Broadbent was chosen over Michael Gambon, from "Gosford Park," among other venerated British actors who had gone after the part.

The film "didn't want a vocally impressive English actor, although we talked about a lot of them, frankly, in the way that you have to," said co-producer Scott Rudin.

"It needed what Alec Guinness had as a movie actor, not what stage actors have."

That is to say, a talent for transformation and self-effacement and an unaffected sweetness.

The result, Rudin says, is "this incredible quality that Judi and Jim have of seeming to be two big babies roaming around this house together," a feeling reinforced by the ailing Iris' newfound fondness for the Teletubbies.
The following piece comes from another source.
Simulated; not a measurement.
{"formula": "NH4CsF2", "space_group": "Pnma", "property": "point defect", "of": {"defect": "S on F's site", "site": ["F", "4c", 0.2593, 0.25, 0.4984]}, "method": {"name": "HSE06 supercell at one k-point, with the atoms held where r²SCAN left them after a search in PBEsol, and corrected for its size", "program": "VASP 6.6.1, with our DFT code for the band gap and the permittivities, and pydefect 0.10.1 for the correction"}, "notes": ["The remaining notes are on the crystal's structure and ground state.", "The gap in r²SCAN is typically 20 to 30% too narrow, by our tests."], "caution": "Some of these results are doubtful; see the notes after them.", "values": {"host_band_gap_eV": 7.72, "stable_charges": [3, 1, 0, -1], "further_charges_may_be_stable": true, "transition_levels": [{"charges": "+3/+1", "above_valence_band_eV": 2.36, "below_conduction_band_eV": 5.35}, {"charges": "+1/0", "above_valence_band_eV": 3.36, "below_conduction_band_eV": 4.36}, {"charges": "0/-1", "above_valence_band_eV": 4.35, "below_conduction_band_eV": 3.37}]}, "structure": {"cell": {"a": 7.189, "b": 4.139, "c": 13.622}, "sites": [["Cs", "4c", 0.1084, 0.25, 0.1444], ["N", "4c", 0.3574, 0.25, 0.8934], ["H", "4c", 0.2658, 0.25, 0.8331], ["H", "4c", 0.4895, 0.25, 0.8639], ["H", "8d", 0.1698, 0.545, 0.4361], ["F", "4c", 0.1365, 0.25, 0.7398], ["F", "4c", 0.2593, 0.25, 0.4984]], "relaxed_in": "r²SCAN", "starting_structure": "a calculated one from the Materials Project"}, "ground_state": {"method": "r²SCAN", "program": "our DFT code", "energy_above_hull_meV_per_atom": 0, "magnetic_order": "none"}, "notes_on_the_results": {"notes": ["Charges from +3 to −1 were calculated, in a supercell of 128 atoms whose images lie 11.0 Å apart. There, at one mean-value k-point, away from Γ, VASP relaxed 18 defect structures with PBEsol, and then, with r²SCAN, the best at each charge that the defect held. A relaxation stops, often at its first step in the second functional, once it is predicted to gain under 4 meV more in the first or 8 meV in the second, and that gain is counted. One that runs out of steps may have up to 50 meV left. The size correction (after Kumagai and Oba) uses a static permittivity of 6.5 to 9.2 by axis. Of two sites it is on the one that is lowest at a charge of −1, by 0.19 eV in PBEsol. Its other charges were started only there, and on another site its levels may differ.", "VASP then ran HSE06 on five of the defect's structures and on the perfect cell, with the atoms held. Those are the states that were stable in r²SCAN or might become so, and the hybrid hasn't tested any other charge. The valence-band top is the perfect cell's highest level, moved by r²SCAN's step from its k-point to the true top, and the gap of 7.7 eV is HSE06's by our DFT code.", "As the Fermi level rises through the gap, the defect's charge goes from +3 to +1, then 0, then −1. (+3/+1) lies 2.36 eV above the valence-band top and 5.35 eV below the conduction-band bottom. It takes more than one electron at once (negative U), and there the charge +2 lies 0.33 eV higher. (+1/0) lies 3.36 eV above the valence-band top and 4.36 eV below the conduction-band bottom. (0/−1) lies 4.35 eV above the valence-band top and 3.37 eV below the conduction-band bottom.", "Counting from the valence-band top, the study from r²SCAN's energies, in the same gap, has (+3/+1) at 2.37 eV; (+1/0) at 3.14 eV; (0/−1) at 4.33 eV.", "At a charge of −1, it has 3 H at 1.94 to 2.05 Å, where F had 2 H at 1.62 Å, and one H atom has moved 0.8 Å towards the defect's site. At a charge of 0, with one unpaired electron and 93% of the atoms' spin on one S, it has 2 H at 2.10 Å, where F had 2 H at 1.62 Å. At a charge of +1, it has 1 F at 1.75 Å, where F had 2 H at 1.62 Å (of which 2 H are now 2.27 Å away), and lies 0.4 Å off the site, and one F atom has moved 1.3 Å towards the defect's site. At a charge of +3, it has 3 F at 1.64 to 1.92 Å, where F had 2 H at 1.62 Å (of which 2 H are now 2.88 to 3.46 Å away), and lies 2.0 Å off the site, and one F atom has moved 3.1 Å towards the defect's site.", "No charge more positive than +3 was calculated, though it may reach one, so a level may be missing. At a charge of +3 it has moved so far that it is really an interstitial beside a vacancy. Only the nearest neighbours are listed, so longer bonds may be left out.", "In the study in r²SCAN, the last hole at a charge of +3 is bound hardly more deeply, if at all, than one that traps itself in the perfect crystal, which gains 2.64 eV with its self-interaction avoided. So it may belong or pass to the host, and that charge may not be stable. HSE06 often makes so wide a gap too narrow, by a few tenths of an eV or, in the widest, by over 2 eV, so levels may lie further from one edge or both than is given, and one just inside the true gap may be missed."], "on_the_method": {"known_error": "Only two deep acceptors' levels were checked, which were 0.06 and 0.13 eV deeper than measured."}}, "run_times": {"this_property": ["Our DFT code, r²SCAN single point (32 atoms, 24 k-points): 13 s on 4 vCPUs (AMD EPYC).", "Our DFT code, r²SCAN single point (32 atoms, 96 k-points): 8 s on 16 vCPUs (AMD EPYC).", "Our DFT code, HSE06 single point with band energies (32 atoms, 18 k-points, bands at 1 k-point): 39 s on 16 vCPUs (AMD EPYC).", "Our DFT code, r²SCAN single point with band energies (32 atoms, 48 k-points, bands at 4 k-points): 22 s on 4 vCPUs (AMD EPYC).", "Our DFT code, r²SCAN DFPT Γ-point phonons, permittivity and Born charges with their ground state (32 atoms, 24 k-points, further k-points of its own for the field's response): 57 s on 16 vCPUs (AMD EPYC).", "pydefect, finite-size charge corrections, 23 runs: 2 to 4 s each on 4 vCPUs, summing to 57 s.", "Its runs, timed or not, include those on the perfect crystal, and the semilocal search for the defect's structures."]}}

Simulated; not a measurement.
{"formula": "Ba2MnPtO6", "space_group": "P-3m1", "property": "dielectric response", "method": {"name": "r²SCAN+U (U = 1.7 eV on Mn) finite displacements for the vibrations and the Born charges, by forces and Berry phases, and HSE06 perturbation theory for the electronic permittivity, at 0 K, in its magnetic order and averaged over that order's domains", "program": "dft", "known_error": "In our tests of this method on magnetic insulators in which HSE06 gave a value, most of them with a U, the electronic permittivity was typically 5% from the measured one (12 crystals, whose mean errors reached 10%), and the static one typically 7% (15, many measured at room temperature, whose mean errors reached 21%)."}, "notes": ["Perturbation theory here doesn't take r²SCAN with spin, so the electronic permittivity is HSE06's, on the same structure.", "The indices and the reflectance, at normal incidence, hold well below the gap and above the vibrations, and the polarisability is by Clausius and Mossotti's relation. A single permittivity is a mean over directions, and the single index and the reflectance follow from the mean electronic permittivity. The principal indices are listed lowest first, and the birefringence is their spread.", "Tensors have x along a and y in the plane of a and b, and a Born tensor is that of the atom at its site's listed position, with a row for each direction of the field.", "The listed frequencies are harmonic, at Γ and transverse, with each degenerate set given once, and a negative one is imaginary. Stability away from Γ wasn't calculated.", "The values leave out spin–orbit coupling.", "The remaining notes are on the crystal's structure and ground state.", "In our tests on oxides, the gap in r²SCAN with a U missed measured ones by 0.5 eV on average, and was about as often too wide as too narrow.", "r²SCAN+U can choose the wrong magnetic order, or give one to a crystal that really has none."], "structure": {"cell": {"a": 5.712, "c": 5.12}, "sites": [["Ba", "2d", "1/3", "2/3", 0.2364], ["Mn", "1a", 0, 0, 0], ["Pt", "1b", 0, 0, 0.5], ["O", "6i", 0.1511, 0.8489, 0.7667]], "relaxed_in": "r²SCAN+U (U = 1.7 eV on Mn)", "starting_structure": "a calculated one from the Alexandria database"}, "values": {"static_permittivity": null, "electronic_permittivity": 4.57, "ionic_permittivity": null, "refractive_index": 2.14, "principal_refractive_indices": [1.944, 1.944, 2.478], "birefringence": 0.533, "reflectance_below_the_gap": 0.131, "electronic_polarisability_Å3_per_formula_unit": 18.8, "static_permittivity_tensor": null, "electronic_permittivity_tensor": [[3.78, 0, 0], [0, 3.78, 0], [0, 0, 6.14]], "born_charges_e": [{"site": "Ba", "mean": 3.0, "tensor": [[3.21, 0, 0], [0, 3.21, 0], [0, 0, 2.59]]}, {"site": "Mn", "mean": 3.61, "tensor": [[2.05, 0, 0], [0, 2.05, 0], [0, 0, 6.73]]}, {"site": "Pt", "mean": 2.3, "tensor": [[1.28, 0, 0], [0, 1.28, 0], [0, 0, 4.33]]}, {"site": "O", "mean": -1.99, "tensor": [[-1.84, 0.37, -0.05], [0.37, -1.42, 0.03], [-0.14, 0.08, -2.7]]}], "infrared_active_frequencies_cm-1": [-37, 109, 225, 377, 380, 417, 438, 580, 622], "permittivity_that_each_adds": null, "other_optical_frequencies_cm-1": [60, 109, 136, 294, 312, 436, 522, 559, 636], "highest_polar_longitudinal_frequency_cm-1": 650}, "ground_state": {"method": "r²SCAN+U", "program": "dft", "energy_above_hull_meV_per_atom": 16, "magnetic_order": "antiferromagnetic"}, "notes_on_the_results": {"notes": ["The static permittivity is too unsure to count as a result. A vibration at Γ is imaginary, at 37i cm⁻¹, so in r²SCAN+U the crystal would distort, unless zero-point motion or heat holds it. The ions' response holds only at a minimum. Moving the atoms along the vibration at 37i cm⁻¹ would lower the space group to P3m1. From the electrons and the real vibrations alone, the static permittivity would be 12.6 in the plane of a and b and 12.5 along c, with a mean of 12.5. That leaves out a polar vibration that came out imaginary or at zero, so a real crystal's value may be far higher for a field along that vibration's dipole.", "The lowest optical vibration's kinetic energy is 56% Ba, 24% Pt and 14% O, and the highest one's 100% O.", "The structure's symmetry forbids piezoelectricity.", "For comparison, the crystal was relaxed again and calculated wholly in PBEsol, with a U of 3.9 eV on Mn. Its volume there is 0.9% smaller, and its space group is C2/m. Its gap on the k-mesh is then 1.91 eV. That gives a mean electronic permittivity of 5.28 and a static one of 18.8, with the lowest vibration at 54 cm⁻¹. That relaxation, and any run in PBEsol with phonons or Berry phases, count in this record's times, but not in its values."]}, "run_times": {"this_property": ["r²SCAN+U finite-difference Γ-point phonons with their ground state (20 atoms, 48 k-points, spin-polarised): 7.2 min on 16 vCPUs (Intel Xeon).", "r²SCAN+U single point with Berry-phase polarisation, 19 runs (20 atoms, 5×5×5 k-mesh, spin-polarised): 18 to 88 s each on 16 vCPUs, summing to 18 min.", "HSE06 single point (20 atoms, 18 k-points, spin-polarised): 41 s on 16 vCPUs (Intel Xeon).", "HSE06 DFPT permittivity and Born charges with their ground state (20 atoms, 18 k-points, further k-points of its own for the field's response, spin-polarised): 4.6 min on 32 vCPUs (Intel Xeon).", "PBEsol+U single point (20 atoms, 36 k-points, spin-polarised): 22 s on 4 vCPUs (Intel Xeon).", "PBEsol+U single point (20 atoms, 160 k-points, spin-polarised): 28 s on 16 vCPUs (Intel Xeon).", "PBEsol+U relaxation, 2 runs (20 atoms, spin-polarised): 11 s (32 k-points, 2 steps) and 23 s (36 k-points, 9 steps) on 16 vCPUs (Intel Xeon).", "PBEsol+U single point with band energies, 3 runs (20 atoms, 160 k-points, spin-polarised): from 39 s (bands at 58 k-points) to 54 s (bands at 86 k-points) on 16 vCPUs (Intel Xeon), summing to 2.3 min.", "PBEsol+U DFPT Γ-point phonons, permittivity and Born charges with their ground state (20 atoms, 60 k-points, further k-points of its own for the field's response, spin-polarised): 3.6 min on 16 vCPUs (Intel Xeon).", "Together these used 11 vCPU-hours."]}}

Dench calls Broadbent "a magical, magical man. He's got a wonderful innocent quality about him — those huge round eyes."

The actor will next be seen on screen playing Boss Tweed in Martin Scorsese's "Gangs of New York," and appears with Albert Finney and Vanessa Redgrave in an HBO film, "The Lonely War," about Winston Churchill. After the Oscars, he expects to start work on a new film adaptation of the Dickens novel "Nicholas Nickleby," playing the wonderfully named Wackford Squeers.

"I like playing the whole character-actor side of it," says Broadbent. "I like playing that game" — even if it often means taking supporting roles (Woody Allen's "Bullets Over Broadway," from 1994, is a relatively early example in Broadbent's movie career).

For the moment, though, all roads lead to the Hollywood red carpet. Broadbent will be attending the Oscars with his wife, Anastasia, an artist.

"It's fascinating, and there's no denying it's pleasing to get all this attention," he says, but adds: "I'll be quite glad when the season's over."